▶ **Action item**
From the text on the automated analysis of mass spectra of natural organic matter, list every chemical element that is given by its symbol.

[[ Source text, beginning ]]

Automated Analysis of Electrospray Ionization Fourier Transform Ion Cyclotron Resonance Mass Spectra of Natural Organic Matter

The advent of ultra-high-resolution mass spectrometry has revolutionized the ability of aquatic biogeochemists to examine molecular-level components of complex mixtures of organic matter. The ability to accurately assess the chemical composition, elemental formulas, or both of detected compounds is critical to these studies. Here we build on previous work that uses functional group relationships between compounds to extend elemental formulas of low molecular weight compounds to those of higher molecular weight. We propose an automated compound identification algorithm (CIA) for the analysis of ultra-high-resolution mass spectra of natural organic matter acquired by electrospray ionization Fourier transform ion cyclotron resonance mass spectrometry. This approach is benchmarked with synthetic data sets of compounds cited in the literature. The sensitivity of our results is examined for different sources of error, and CIA is applied to two previously published data sets. We find that CIA works well for data sets with high mass accuracy (<1 ppm) and can accurately determine the elemental formulas for >95% of all compounds composed of C, H, O, and N. Data with lower mass accuracy must be accompanied with additional knowledge of chemical structure, composition, or both in order to yield accurate elemental formulas.

[[ Source text, end ]]
[[ Supplied data, beginning ]]

0.6613, 0.51], ["O", 0.2566, 0.1333, 0.5714], ["O", 0.5703, 0.0654, 0.45], ["N", 0.0545, 0.1175, 0.5178], ["O", 0.7005, 0.1679, 0.8823], ["O", 0.7147, 0.3231, 0.4017], ["Sc", 0.3055, 0.4067, 0.4509], ["Sc", 0.2087, 0.8714, 0.6942], ["Hf", 0.3042, 0.162, 0.6505], ["O", 0.8893, 0.8088, 0.7271], ["O", 0.2683, 0.4129, 0.7497], ["Hf", 0.3234, 0.1407, 0.406], ["O", 0.9921, 0.9355, 0.5855], ["O", 0.0284, 0.7036, 0.6512], ["O", 0.8998, 0.0188, 0.3931], ["O", 0.7938, 0.6832, 0.6342], ["O", 0.9007, 0.6552, 0.5277], ["Sc", 0.5884, 0.1372, 0.3784], ["O", 0.6225, 0.2831, 0.5204], ["H", 0.811, 0.9191, 0.2798], ["H", 0.0687, 0.0466, 0.248], ["H", 0.2433, 0.8407, 0.242], ["H", 0.7452, 0.6081, 0.2211], ["H", 0.3365, 0.141, 0.9006], ["H", 0.8849, 0.4463, 0.8937], ["H", 0.2247, 0.4213, 0.8851], ["H", 0.7065, 0.1251, 0.9126]]}, "definitions": "The barrier for holes is the channel's valence edge less the insulator's, and that for electrons is the insulator's conduction edge less the channel's. By our own rule, the glass's valence edge passes over one filled level for every 20 anions, which in oxides usually puts it 0.2 to 0.7 eV under the highest, and with nitrogen can put it further. Its conduction edge passes over up to as many empty levels that are spread over fewer than ten atoms.", "run_times": ["r²SCAN and HSE06 on the channel in our DFT code, 2 runs (3 to 12 atoms): 17 to 235 s each on 16 vCPUs (AMD EPYC, Intel Xeon).", "melt, quench and vibrations of the glass with PET-MAD, 6 runs (101 atoms): 1,598 to 2,360 s each on 4 vCPUs (AMD EPYC).", "r²SCAN relaxation of the glass in our DFT code, 6 runs (101 atoms): 128 to 354 s each on 16 vCPUs (AMD EPYC, Intel Xeon).", "levels of the glass in our DFT code, once with HSE06 and twice with dielectric-dependent PBE0, 6 runs (101 atoms): 364 to 923 s each on 16 vCPUs (AMD EPYC, Intel Xeon).", "melt and quench of the film with PET-MAD, 16 runs (156 atoms): 2,751 to 3,419 s each on 4 vCPUs (AMD EPYC).", "relaxation of the sheet on the film with PET-MAD and D3, 16 runs (192 atoms): 539 to 906 s each on 4 vCPUs (AMD EPYC).", "r²SCAN+rVV10 relaxation of the stack in our DFT code, 16 runs (192 atoms): 168 to 335 s each on 16 vCPUs (AMD EPYC, Intel Xeon)."]}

[[ Supplied data, end ]]

▶ **Final answer**
C, H, O, N